Absence of Democracy

Elections without transparency

Regime loyalists often point to frequent elections in Venezuela (15 elections within 19 years) as a sign of democracy. Yet, these votes routinely lack transparency and therefore legitimacy. Following Chavez’s death, his chosen successor Maduro was elected in 2013, by a slim majority. The opposition requested an audit of the ballots, following a large number of voting day irregularities. The National Electoral Council (NEC), which oversees the electoral process and is dominated by pro-regime officials, subsequently confirmed Maduro’s victory. An independent survey indicated that 64 per cent of Venezuelans do not trust the NEC to do its job. 

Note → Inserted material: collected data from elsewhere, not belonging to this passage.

crystal & theory & remark & electron injection barrier [eV] \\
\hline
NbGa$_3$ (101) on top of tetragonal BaTiO$_3$ (100) & ML-r²SCAN+rVV10 with HSE06 band edges & this method failed a lab check & 0.18 \\
Sn (110) on top of GeS$_2$ (001) & ML-r²SCAN+rVV10 with HSE06 band edges & this method failed a lab check & 1.01 \\
LaMg (110) on top of MgAl$_2$O$_4$ (110) & ML-r²SCAN+rVV10 with HSE06 band edges & this method failed a lab check & 2.49 \\
Fm-3m NiSi2(111) on Ia-3 Dy2O3(110) & ML-r²SCAN+rVV10 with HSE06 band edges & this method failed a lab check; 4f levels left out & 1.45 \\
LaMg (110) on top of Bi$_2$Te$_3$ (0001) & ML-r²SCAN+rVV10 with HSE06 band edges & this method failed a lab check & -0.62 \\
PtIn$_2$ (111) on top of CaF$_2$ (111) & ML-r²SCAN+rVV10 with HSE06 band edges & this method failed a lab check & 3.24 \\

Judiciary stacked against the opposition

In December 2015, opposition leaders recorded a rare victory, handsomely defeating Maduro’s socialists in the National Assembly elections. However, they are denied meaningful power by regime-controlled institutions, particularly the judiciary. Immediately prior to December’s vote, the previous National Assembly appointed a number of justices loyal to Maduro to the Supreme Court. The court has since granted Maduro special economic powers while declaring several opposition-led parliamentary initiatives unlawful. The Supreme Court has also ruled that any National Assembly investigation into the pre-election appointment of judges would constitute “fraud against the fundamental order.” No separation of powers exists in Venezuela, guaranteeing that the president maintains control over fundamental decision-making. 

Media and opposition freedom quashed 

In addition to the manipulation of the political process, the Chavez and Maduro regimes have effectively silenced opposition voices. Television stations have been ordered to end broadcasts which are deemed subversive or inappropriate and in 2007, the country’s main broadcasting network RCTV was forced to shut down. There is little or no criticism of the regime in Venezuela’s traditional media. Meanwhile, the government’s regulator blocked more than 1,000 websites in 2014.  

Intimidation of political opponents is rife. High-profile opposition leaders have been routinely imprisoned on fabricated charges. Meanwhile, members of the public who dared sign in support of a Recall Referendum against Chavez in 2004 were blacklisted, fired from public offices and denied social benefits.